Is there any influence on your choice of working in Brescia, along the great metropolis-megalopolis of the Padana plain? What relationship do you have with your city and the context in which you live?

ARW

The fact of belonging influences one’ s lifestyle and the way of looking at reality, which allows a dimension that is still directly related it can positively modify one’s ability to look at the project. We could consider ourselves “glocal”, we work locally confronting ourselves with an international horizon in which we constantly travel.


2.

LISt Lab

Which are the constant references of your work and of your visual and formal universe? Do you feel that your culture as a contemporary architect is more influenced by tradition or by choices beyond and others?

ARW

Apart from our different academic backgrounds after the Politecnico of Milan, the one in Italy and the other in France, we both share a common interest in the research developed over the last 30 years in the peninsula Iberica with regard to the attention for the landscape as interpreted in a contemporary key, to an inclination towards synthesis, to the need for an architecture that is at the same time intense, sensual and material.


3.

LISt Lab

Nowadays the crisis has selected values, ideas, themes and models. Where do you stand in the scenario of the italian production and the international production of the project?

ARW

Our work has some similarities in the Italian panorama, meaning that, while looking at the most experimental European productions, it declines with a non-traditionalist specific Italian style. This means that we believe it is classical without classicism, assertive, rooted in places, experimental without any formal exhibitionism.

4.

LISt Lab

Another interesting fact regarding your work that we like about you and which we have long supported in a cultural “battle” is the coherence between architecture and internal process. In the prevalence of one over the other, we often lose precious elements for a significant quality and unity. To what do you owe this coherence and how do you achieve it?

ARW

Architecture is a process that integrates space, volume, area, construction, matter and light.
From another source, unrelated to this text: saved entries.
Simulation summary

tetragonal Al₄CuRu₃ (P4/mmm, No. 123), neutral O interstitial, 32 atoms per supercell by r²SCAN+D3(BJ)-ATM → density of states N(E) averaged over approximately E_F ± 0.4 eV 0.385 states/eV per atom
InNiO3 (R3c) by HISS → largest on-site spin moment 1.286 μB
tetragonal Hf₃N₇Ti₄ (I4mm, No. 107) by PET-OMat-S (machine-learned potential) → bulk elastic modulus 255 GPa
Cs2AuSb (Cmcm) by HSE → theoretical largest gap near E_F 1.786 eV, theoretical energy separation between the highest filled and lowest empty states 1.786 eV
KScTi2O6 (C2/c), (001) surface, 5.9 Å film by HSE → VBM depth below vacuum 6.74 eV
monoclinic Br₂S₂Zr (C2/m, No. 12) by r²SCAN+D3(BJ)-ATM (remark: doubtful: it includes the strain energy of another functional's geometry) → ΔH_f -1.53 eV/atom
tetragonal S₅Sn₄ (I4/m, No. 87), neutral Sn vacancy, 36-atom supercell, S-rich conditions by HSE (remark: doubtful: it includes the strain energy of another functional's geometry) → formation energy -0.30 eV
cubic Cu₅O₈Zn (F4̄3m, No. 216), neutral Cu vacancy (4-fold site), 28 atoms per supercell by PBEsol+DMFT → highest long-lived on-site d-electron moment in the paramagnetic (PM) phase 0.521 μB, instantaneous d-shell moment (maximum over sites) 1.069 μB
tetragonal Co₃Ti (I4/mmm, No. 139) by MEAM (force field) → atomic volume 11.6 Å³ per atom [measured: Co3Ti (Pm-3m): volume 11.80 Å³/atom (diffraction)]
monoclinic In₂Te (C2/m, No. 12), (110) surface, film 8.2 angstroms in thickness by mBEEF → VBM depth below vacuum 4.67 eV
cubic AgGaSc₂ (Fm3̄m, No. 225), neutral Sc on the Ga site, 32-atom supercell, referenced to the pure elements by GGA-PBEsol → formation energy 2.76 eV
BaMg11Zn (C2/m) by MS-B86bl → density of states N(E) averaged over approximately E_F ± 0.4 eV 0.446 states/eV per atom
trigonal CrCs₂I₆Li (P3̄m1, No. 164), Se-for-I substitution, 1 in every 18 substituted by r²SCAN+rVV10 (remark: doubtful) → theoretical largest gap near E_F 0.718 eV, theoretical energy separation between the highest filled and lowest empty states 0.689 eV
Pt3AuPd2Cu6 (I4mm) by EAM (force field) (remark: doubtful: it relaxed to a cell whose proportions differ from the given one's by over 8%) → bulk elastic modulus 161 GPa
orthorhombic CoFe₂Sn₃ (Cmmm, No. 65) by HSE → theoretical energy gap 0.00 eV
pyrite-type PbO2 (Pa-3), Se substituting for O, 1 in 16 by r²SCAN → lattice constant a 5.462 angstrom, doped-site bond distance d_avg, averaged over the 3 nearest neighbours 2.609 angstrom, volume change per atom 5.375 %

1. Ti6AlGaC [F-43m]: rev-vdW-DF2 (remark: doubtful: it includes the strain energy of another functional's geometry) E_mix (ref. Ti6Ga2C and Ti6Al2C, both Fm-3m) 1.183 meV/atom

1. α-cristobalite SiO2(101) with 4.9 single silanols per nm², F atom (bonded to Ti; accepting an H bond from O; one of 4 alike) of intact adsorbed TiF4, coverage 0.61 per nm²: r²SCAN on r²SCAN+rVV10 geometries Bader charge on F in the ground state -0.67 e, Bader charge on F in the core-hole state, including the charge of the hole 0.03 e, Bader electrons gained by the adsorbate upon core-hole creation (overestimates the charge transfer) 0.12, max–min spread in initial-state F 1s chemical shifts among like atoms 0.21 eV
2. hydroxylated α-Al2O3(0001), with 15.3 bridging OH per nm², F atom (bonded to Zr; accepting an H bond from O; one of 3 alike) of intact adsorbed ZrF4, coverage 0.73 per nm²: r²SCAN on r²SCAN+rVV10 geometries Bader charge on F in the ground state -0.74 e, Bader charge on F in the core-hole state, including the charge of the hole 0.01 e, Bader electrons gained by the adsorbate upon core-hole creation (overestimates the charge transfer) 0.15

They are all intrinsically integrated and so inseparable. the efforts of the project are closely linked to this ability to make them meaningful.


5.

LISt Lab

If you were to choose between your various types of architecture, which ones represent you most?

ARW

In this last job, a small residential project on lake Iseo, all our previous research lines converge, with reference to Alps Villa and the project for Rixheim technical centre. For example, this house, that by its “chela” shaped claw house, can be defined as a poetic and programmatic manifesto for its focus on the landscape, which becomes the structuring material of the form, in which the volumetric characterization finds a formal complexity generated by the relationships with the surrounding places. The hybrid construction thus creates an advanced industrialized and artisanal system, defining the character of the building between the archetypal layout and the simultaneous use of the language adopted.

6.

LISt Lab

Is there a contemporary architect that you admire a lot? Why?

ARW

As for the synthesis between invention, the ability to grasp the founding concept of each project and the restitution of an original development that is coherent in its premises but always different, Herzog de Meuron certainly are an important methodological reference.


7.

LISt Lab

With three final words how do you see yourself aRW and your studio over the next ten years?

ARW

Three words:

1.Europe (we have a head office in Paris with an architect, Francisco Mangado our Spanish partner) with another branch in Milan.
2. Experimentation, which is intended to make each project unique and an opportunity for real research;
3. Change of dimensions. this will require a structure for increasingly articulated and correlated groups. At the same time, the challenge must be to expand by increasing the complexity of the processes but always seeking a meaningful and poetic architecture without ever confusing the purposes with the means.